EPA spokesman Joe Martyak said the agency "didn't want to hold up the rest
of the report" because of the disagreement over the climate language and
because there remains no clear "consensus on the science and
conclusions" on global warming.
Whitman told the Times she was "perfectly comfortable" with the
edited version.
James Connaughton, chairman of White House Council on Environmental Quality,
said the editing amounted largely to removing redundancies or inaccuracies that
did not reflect what other reports had said. He said it was wrong to say
"that somehow we're trying to remove information about climate. In the
last year alone we've produced hundreds of pages on this very subject."
According to the EPA papers, the White House deleted from a summary under the
heading of "global issues" the sentence, "Climate change has
global consequences for human health and the environment."
A number of scientific reports have raised those concerns.
The edited version inserted that climate change "may have potentially
profound consequences" but otherwise emphasized great uncertainties.

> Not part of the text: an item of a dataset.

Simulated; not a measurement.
{"formula": "MgTiSiO5", "space_group": "P1", "property": "electric field gradients and quadrupole couplings", "method": {"name": "r²SCAN", "program": "dft", "known_error": "In our tests on 74 crystals, 83 quadrupole couplings of various elements lay typically 10% from the measured ones, and within 25% four times in five, though small ones can be far off."}, "notes": ["The gradients are for atoms at rest. Vzz is the tensor's principal value of largest size. A coupling is the size of eQVzz/h, for the isotope's tabulated quadrupole moment Q (Stone, IAEA, INDC(NDS)-0833, 2021). A site's number counts its element's sites in the structure's order.", "The remaining notes are on the crystal's structure and ground state.", "In a wide-gap oxide of Ti, V, Nb, Ta, Mo or W, the gap in r²SCAN is typically 0 to 15% below the measured edge of absorption, by our tests."], "caution": "Some of these results are doubtful; see the notes after them.", "values": {"sites": {"Mg1": {"Vzz_1e21_V_per_m2": 2.79, "asymmetry": 0.88, "isotope": "25Mg", "quadrupole_coupling_size_MHz": 13.4, "highest_NQR_line_MHz": 3.62}, "Mg2": {"Vzz_1e21_V_per_m2": 2.81, "asymmetry": 0.86, "isotope": "25Mg", "quadrupole_coupling_size_MHz": 13.5, "highest_NQR_line_MHz": 3.66}, "Ti1": {"Vzz_1e21_V_per_m2": -8.14, "asymmetry": 0.7, "Vzz_axis": "towards a neighbouring O", "isotope": "49Ti", "quadrupole_coupling_size_MHz": 48.6, "highest_NQR_line_MHz": 9.89}, "Ti2": {"Vzz_1e21_V_per_m2": 6.07, "asymmetry": 0.43, "Vzz_axis": "towards a neighbouring O", "isotope": "49Ti", "quadrupole_coupling_size_MHz": 36.3, "highest_NQR_line_MHz": 7.62}, "Si1": {"Vzz_1e21_V_per_m2": -1.76, "asymmetry": 0.66}, "Si2": {"Vzz_1e21_V_per_m2": -1.8, "asymmetry": 0.62}, "O1": {"Vzz_1e21_V_per_m2": 4.65, "asymmetry": 0.21, "isotope": "17O", "quadrupole_coupling_size_MHz": 2.88, "highest_NQR_line_MHz": 0.856}, "O2": {"Vzz_1e21_V_per_m2": 4.62, "asymmetry": 0.19, "isotope": "17O", "quadrupole_coupling_size_MHz": 2.86, "highest_NQR_line_MHz": 0.852}, "O3": {"Vzz_1e21_V_per_m2": 5.3, "asymmetry": 0.17, "isotope": "17O", "quadrupole_coupling_size_MHz": 3.28, "highest_NQR_line_MHz": 0.978}, "O4": {"Vzz_1e21_V_per_m2": 5.18, "asymmetry": 0.88, "isotope": "17O", "quadrupole_coupling_size_MHz": 3.21, "highest_NQR_line_MHz": 0.864}, "O5": {"Vzz_1e21_V_per_m2": -1.83, "asymmetry": 0.71, "isotope": "17O", "quadrupole_coupling_size_MHz": 1.13, "highest_NQR_line_MHz": 0.314}, "O6": {"Vzz_1e21_V_per_m2": -5.09, "asymmetry": 0.97, "isotope": "17O", "quadrupole_coupling_size_MHz": 3.15, "highest_NQR_line_MHz": 0.837}, "O7": {"Vzz_1e21_V_per_m2": -5.1, "asymmetry": 0.97, "isotope": "17O", "quadrupole_coupling_size_MHz": 3.15, "highest_NQR_line_MHz": 0.838}, "O8": {"Vzz_1e21_V_per_m2": -2.06, "asymmetry": 0.31, "isotope": "17O", "quadrupole_coupling_size_MHz": 1.27, "highest_NQR_line_MHz": 0.375}, "O9": {"Vzz_1e21_V_per_m2": 5.1, "asymmetry": 0.88, "isotope": "17O", "quadrupole_coupling_size_MHz": 3.15, "highest_NQR_line_MHz": 0.851}, "O10": {"Vzz_1e21_V_per_m2": 5.13, "asymmetry": 0.13, "isotope": "17O", "quadrupole_coupling_size_MHz": 3.18, "highest_NQR_line_MHz": 0.95}}}, "structure": {"cell": {"a": 5.16, "b": 5.388, "c": 6.988, "alpha": 105.23, "beta": 101.95, "gamma": 107.97}, "sites": [["Mg", "1a", 0, 0, 0], ["Mg", "1a", 0.3182, 0.5841, 0.4117], ["Ti", "1a", 0.6572, 0.2934, 0.2123], ["Ti", "1a", 0.6632, 0.2889, 0.7128], ["Si", "1a", 0.3476, 0.615, 0.9472], ["Si", "1a", 0.972, 0.9682, 0.4614], ["O", "1a", 0.0605, 0.4969, 0.7493], ["O", "1a", 0.2602, 0.0851, 0.6576], ["O", "1a", 0.3502, 0.4279, 0.102], ["O", "1a", 0.3545, 0.9152, 0.0861], ["O", "1a", 0.5616, 0.3636, 0.4515], ["O", "1a", 0.6319, 0.6474, 0.8722], ["O", "1a", 0.6882, 0.9348, 0.5368], ["O", "1a", 0.7587, 0.219, 0.9557], ["O", "1a", 0.9648, 0.6685, 0.3206], ["O", "1a", 0.9688, 0.1569, 0.3077]], "relaxed_in": "r²SCAN", "starting_structure": "a calculated one from the Alexandria database"}, "ground_state": {"method": "r²SCAN", "program": "dft", "energy_above_hull_meV_per_atom": 57, "magnetic_order": "none"}, "notes_on_the_results": {"notes": ["Where the asymmetry is near 1, Vzz's sign and axis say little."]}, "run_times": {"this_property": ["r²SCAN single point with electric field gradients (16 atoms, 245 k-points): 15 s on 16 vCPUs (AMD EPYC)."]}}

"The complexity of the earth system and the interconnections among its
components make it a scientific challenge to document change, document its
cause and develop useful projections on how natural variability and human
actions may affect the global environment in the future," said the
revision.
Connaughton said the original phrase misstated what the National Academy of
Science report on climate change had said.
The revised draft also:
_Removed a reference - and a graphic - to a 1999 study showing global
temperatures had risen sharply in the past decade compared with the previous
1,000 years. Instead it cites a study, partly sponsored by the American
Petroleum Institute, that disputed those findings. Connaughton said the second
study was reputable and the most recent on the subject.
_Deleted a National Research Council finding that various studies have
suggested that recent warming was unusual and likely due to human activities,
although the same 2001 NRC report had been commissioned by the White House.
Democratic Sens. Joe Lieberman of Connecticut and Bob Graham of Florida, both
running for president, urged Bush to take action against "those
responsible for doctoring this report." They were joined by Sen. Jim
Jeffords, I-Vt., the ranking minority member of the Environment and Public
Works Committee, in requesting copies of the various report drafts.
"It brings into question the ability and authority of the EPA ... to
publish unbiased scientific reports," the senators said.
Mark VanPutten, president of the National Wildlife Federation, said the matter
"provides disturbing evidence of the administration's readiness to reject
or spin scientific findings on crucial environmental issues that do not suit
the White House's political agenda."
If the changes are accepted, the EPA staff memo said, the agency "will
take severe criticism from the science and environmental communities for poorly
representing the science" of climate change.